Ireland’s Capuchins have backed down from intimations that a 1916 surrender letter by Patrick Pearse, put forward for sale by auction this week, was improperly removed from the order’s archives.
The letter, described by Adams Auctioneers as “the most significant Irish document to be offered for sale”, directed Cmdt Edward Daly, leading the Volunteers’ First Battalion at Dublin’s Four Courts, to have his men lay down their arms. It was expected to fetch over €1million.
Originally carried to Cmdt Daly by Fr Columbus Murphy OFM Cap., who died in 1952, the letter passed into the ownership of the Irish Capuchin province, where it was “held in care as part of the Order’s heritage in connection with the 1916 Rising” according to a statement from the Capuchin Provincial, Fr Adrian Curran.

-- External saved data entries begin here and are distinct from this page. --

First-principles data

Mg2ScAlTe5 (space group P3m1) by DFT-r2SCAN → volume 29 Å3/atom
La2MgPdO6 (space group R-3) by r2SCAN+rVV10 → volume 12 Å3/atom
SbAsCl5F3 (space group Cm) by r2SCAN+D4 → volume 25 Å3/atom
Mg(BF4)Br (space group P42/mmc) by DFT-r2SCAN → volume 17 Å3/atom
Mn3Sb2S6 (space group C2) by r2SCAN+rVV10 → volume 23 Å3/atom
CsTaN2 (space group I-42d) by r2SCANh → volume 21 Å3/atom
PNH2I4 (space group P1) by optB86b-vdW → volume 27 Å3/atom
GeH4 (space group P-43m) by r2SCAN+D4 → volume 15 Å3/atom
Ba2YInSe5 (space group Cmc21) by DFT-PBE → volume 31 Å3/atom; vs experiment: volume 29.37 Å³/atom (153 K, diffraction)
Rh2MnIn (space group Fm-3m) by DFT-r2SCAN → volume 15 Å3/atom
CaEuAs (space group R3m) by DFT-r2SCAN → volume 36 Å3/atom
TeSe5 (space group C2) by optB86b-vdW → volume 26 Å3/atom
Be6B2O9 (space group P21) by DFT-r2SCAN → volume 7 Å3/atom
LiThON (space group R-3m) by DFT-r2SCAN → volume 14 Å3/atom
Rh2FeGa (space group Fm-3m) by DFT-PBE → volume 14 Å3/atom
NbB6 (space group Pm-3m), non-spin-polarized by DFT-PBE → volume 9 Å3/atom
According to r²SCAN, a Zn atom (bonded to 4 O; 2.97 Å from the defect) at interstitial H (charge -1; as a hydroxyl; nearest metals Ga at 2.4 Å, Ga at 2.6 Å, Zn at 2.9 Å, In at 2.9 Å and Zn at 3.0 Å) in amorphous InGaZnO4 (remark: not checked against measurements; a learned potential made the glass; it may ionize in a larger cell; metals trap two of the electrons, and in HSE06 such forms are almost never as stable as charge +1; includes a lasting rearrangement of the glass; without the cell's charged background, about 0.2 eV higher per unit of positive charge; with the core hole its sign may differ) has an initial-state chemical shift of the Zn 1s binding energy from its mean in the defect-free film of -0.06 eV and an initial-state Zn 1s core-level binding energy shift relative to the same atom in the defect-free structure of -0.11 eV.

First-principles data

PBE+D3(BJ) predicts that rhombohedral ordered In0.5Ga0.5S0.5Se0.5 [R3m] has a calculated VBM–CBM gap of 0.6 eV.
PBE+D3(BJ) predicts that a sheet of SnPtS4 [C2/m] (4 layers) has a calculated VBM–CBM gap of 0.8 eV.
rVV10 predicts that the (010) surface plane of orthorhombic Mg2CdO3 [Immm] (4.4 Å film) has a calculated VBM–CBM gap of 1.7 eV.
Experiment gives Mg0.5Zn0.5O (alloy, P63mc) a band gap of 4.5 eV (film). PBE predicts that the (11-20) surface plane of rhombohedral ordered Mg0.5Zn0.5O [R-3m] (6.0 Å film) has a calculated VBM–CBM gap of 1.1 eV.
PBE0@PBE gives tetragonal BaLaGaO4 [I4mm] a calculated VBM–CBM gap of 5.6 eV.
HSE03 predicts that the (11-20) surface plane of rhombohedral PbSnSSe [R3m] (6.4 Å film) has a calculated VBM–CBM gap of 0.7 eV.
r2SCAN gives monoclinic Ga2AlSbAs2 [C2] a calculated VBM–CBM gap of 1.0 eV.
PBE predicts that the (110) surface of B2 MgAu [Pm-3m] (9.3 Å film) has a calculated VBM–CBM gap of 0.0 eV.
As measured, Hf0.5Ti0.5O2 (orthorhombic, Pbcn) has an optical gap of 3.42 eV (nanostructure, nanocrystalline sputtered film, allowed indirect transition, optical transmission). PBEsol gives tetragonal ordered Hf0.5Ti0.5O2 [P-42_1m] a calculated VBM–CBM gap of 2.4 eV.
PBE gives the (111) surface plane of L12 Au3Ni (9.2 Å film) a calculated VBM–CBM gap of 0.0 eV.
PBEsol predicts that the (11-20) surface plane of trigonal InAl2P2As [P3m1] (4.0 Å film) has a calculated VBM–CBM gap of 2.0 eV.
LDA predicts that a two-dimensional crystal of monoclinic Zr2SnPtS8 [C2/m] (1 layer) has a calculated VBM–CBM gap of 0.8 eV.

Emphasising the Irish Capuchins’ belief that the letter is “a precious monument of the history of the Irish People and worthy to be preserved as such for future generations”, Fr Curran said the letter had been “alienated by persons unknown from the archives of the Order without the authorisation of its superiors and put up for sale”.
Catalogue
Adams Auctioneers, however, rejected this claim, saying the provenance of the letter had been established in 2005, when it first went to auction and was sold for €700,000.
The 2005 auction catalogue said the letter had been given to Fr Conrad O’Donovan, Capuchin Provincial between 1961 and 1967, and was subsequently inherited by the anonymous vendor.
The Auctioneers has since clarified that Fr O’Donovan had gifted the letter to the father of the 2005 vendor in the 1960s.
Objection
Although the Irish Capuchin Province, which in 2005 did not employ a full-time professional archivist, raised no objection to the letter’s sale at the time, UCD historian Prof. Diarmaid Ferriter has questioned whether Fr O’Donovan would have had authority to give away the order’s property.
Following a meeting with Adams Auctioneers, Fr Curran issued a fresh statement reiterating the order’s view that the letter should be preserved in Ireland for the Irish people, he was now “in full possession of the facts surrounding the provenance of [the] letter and considers the matter closed”.